The dream of a better life for her children brought Suaad Obaid to the United States from Iraq. “There was no safety in the country, especially for kids. In Iraq when you go outside you don’t know if you will come back alive. I want the kids to have a good education and a good life. This is the life I want for them.”

This Unity Day Mosaic hangs in the lobby of Coulter Hall in honor of Obaid and the five other students who created the event.

Four years ago, Obaid and her husband made the difficult decision to leave their families behind and move to the U.S. with their three children. In the spring of 2016 she began taking classes at OCC. “When I started here my English was very difficult to understand. I worked hard. I read a lot and wrote a lot. I learned a lot of English from American tv shows and movies too.”

When Obaid struggled, she went to The Learning Center and received assistance. She worked with tutors in writing, math, accounting and business. Today she’s a Business Administration major and is six months away from earning her degree.

As a member of the Diversity Council, Obaid was one of the primary organizers of the College’s first-ever Unity Day earlier this year. The day-long, campus-wide event was a celebration of the diversity student’s enjoy here. Unity Day included cultural food offerings, activities such as the building of a unity mosaic, interactive written displays, cultural writing exercises and a diversity/inclusion photo booth. “I was very proud. We did something amazing. It was a huge success. Everybody was happy.”

It’s that diversity which has helped OCC feel like home to Obaid since she began taking classes here. There are a large number of students who immigrated to the U.S. from the other side of the world. “When I came here and saw so many Iraqi or Arabic students it made me feel like I have my space here, like I have a big family here. Arabic students make me feel like I am with my family.”

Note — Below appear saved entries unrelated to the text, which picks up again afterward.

Ir(001) on top of CuAl2-type Ta2Si(101) by ML-r2SCAN+rVV10 (remark: this method failed a lab check) => interfacial work of separation 5.85 J m-2
HgMg2Te3 (#44) by ML-DD-RSH-CAM with spin-orbit coupling => predicted E_gap 2.14 eV
Fm-3m DyH2(111) on Fm-3m TiN(100) by ML-r2SCAN+rVV10 (remark: this method failed a lab check) => interfacial work of separation 1.45 J m-2
a-ZnO–SnO2–SiO2 (41 mol% ZnO, 37 mol% SnO2, 22 mol% SiO2) by ML-r2SCAN+rVV10 (remark: a learned potential made the glass) => volumetric mass density 5.27 g/cm^3
InFeO2Cl2 (#25) by ML-r2SCAN+U+rVV10 => hole mass 1.48 m₀
a-Ga41Te17Se12S30 (at.%) by ML-r2SCAN with HSE06's shift (remark: a learned potential made the glass; this method failed a lab check) => predicted band gap energy by the Tauc method 1.52 eV
a-SnO2–HfO2 (63 mol% SnO2, 37 mol% HfO2) by ML-r²SCAN (remark: a learned potential made the glass) => static dielectric constant 15.9
Ba3SnO(100) [Pm-3m] grown on Cu6Sn5(001) [C2/c] by ML-r2SCAN+rVV10 (remark: this method failed a lab check) => interfacial work of separation 1.62 J m-2
LaOBr (P4/nmm), (001) surface, from the bulk band edges by ML-HSE => E_vac − E_VBM 7.87 eV
Pnnm InS(100) on P213 FeSi(100) by ML-r2SCAN+rVV10 (remark: this method failed a lab check) => interfacial work of separation 1.34 J m-2
Mg3Sc6MnCdGa7 (#81), (110) face by ML-r²SCAN => electron work function 3.75 eV
HgIn2Te4 (I-4), Sb on Te's site by an ML model of the study of a defect (r2SCAN+rVV10, against HSE06's band edges) (remark: further charges may be stable) => formation energy of the defect with the Fermi level at mid-gap, under growth conditions that favour it 0.85 eV
ScNi3Ge2Pd (#160), pair of Ni_Sc and Sc_Ni antisite defects, charge: 0 by ML-r²SCAN => ΔE for site exchange of a nearby atom pair 1.63 eV
Pb(001) on top of SrO-ended cubic perovskite-type SrTiO3(001) by ML-r2SCAN+rVV10 (remark: this method failed a lab check) => interfacial work of separation 0.43 J m-2
a-Ge33Si13Se54 (at.%) by ML-HSE (remark: a learned potential made the glass) => predicted E_g (without band tails) 2.10 eV
Si0.21875Ge0.78125/ZnSe on Al0.625Ga0.375P(110) by ML-HSE06 + SOC (remark: this method failed a lab check) => conduction band offset ΔE_c (positive if lower in Si0.21875Ge0.78125) 0.25 eV
ZrO2 (#60), Zr vacancy (V_Zr), under the most favorable growth conditions for the defect by ML-r2SCAN with HSE06 band edges (remark: further charges may be stable) => defect formation energy at mid-gap 3.06 eV
GaSnF7 (#74) by ML-r²SCAN => predicted E_gap 4.91 eV
NaLiAlF5 (#15), Al self-interstitial (Al_i), under the most favorable growth conditions for the defect by ML-r2SCAN with HSE06 band edges (remark: further charges may be stable) => defect formation energy at mid-gap 0.33 eV
Cd(O2)F2 (#12) by ML-r2SCAN+rVV10 => G 8.0 GPa
NaAsS2 (#148), (10-14) face by ML-r2SCAN+rVV10 => E_vac − E_VBM 5.36 eV
NiPt (#187), (20-21) face by ML-r²SCAN => specific surface energy 1.93 J m-2
a-GeO2–Ga2O3–SnO2 (74.7 mol% GeO2, 9.9 mol% Ga2O3, 15.4 mol% SnO2) by ML-r²SCAN (remark: a learned potential made the glass) => static dielectric constant 8.0
TiGa2 (#139), (103) face by ML-GGA-PBEsol => electron work function 4.43 eV
InScN2 (I-42d), Sc vacancy by ML-r2SCAN with HSE06 band edges (remark: further charges may be stable) => (0/+1) donor level above the valence band 1.76 eV
a-Ga9As11S80 (at.%) by ML-r2SCAN+D3 (remark: a learned potential made the glass) => predicted E_g (without band tails) 1.83 eV
KYFeSe3 (Cmcm) by ML-r2SCAN+rVV10 => hole mass 2.57 m₀
Os(0001) on Hf-ended SrHfO3(010) (orthorhombic perovskite structure) by ML-r2SCAN+rVV10 (remark: this method failed a lab check) => interfacial work of separation 1.61 J m-2
Ti2Cu3/GaN(0001) Schottky junction by ML-r2SCAN with HSE06 band edges (remark: this method failed a lab check) => n-type Schottky barrier 0.61 eV
MgZn2Ge2Rh4 (#65) by ML-r²SCAN => plasma frequency ω_p 4.49 eV
KNa3Si4 (#65), (021) face by ML-r²SCAN => specific surface energy 0.31 J m-2
Ag2CdSnS4 (#121), (101) face by ML-r²SCAN => E_vac − E_VBM 5.84 eV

Financial support from OCC’s Foundation has helped make college affordable for Obaid. She received both the Community Scholars Scholarship and the Helen and John Etherington Scholarship. “The scholarships helped cover my expenses with classes, books, everything. It’s been very helpful.” You can learn more about supporting OCC’s students through the Believe in Better fundraising campaign.

College leaders have also played a significant role in Obaid’s transition to a new country. “So many people here made the difficult easier. The president (Dr. Casey Crabill) is a very nice person. You think, ‘she’s a president. I can’t talk to her.’ But she is so nice to talk to. Professor (Eunice) Williams helps me when I need anything. I love the professors here. I love the Learning Center. Everyone is so helpful.”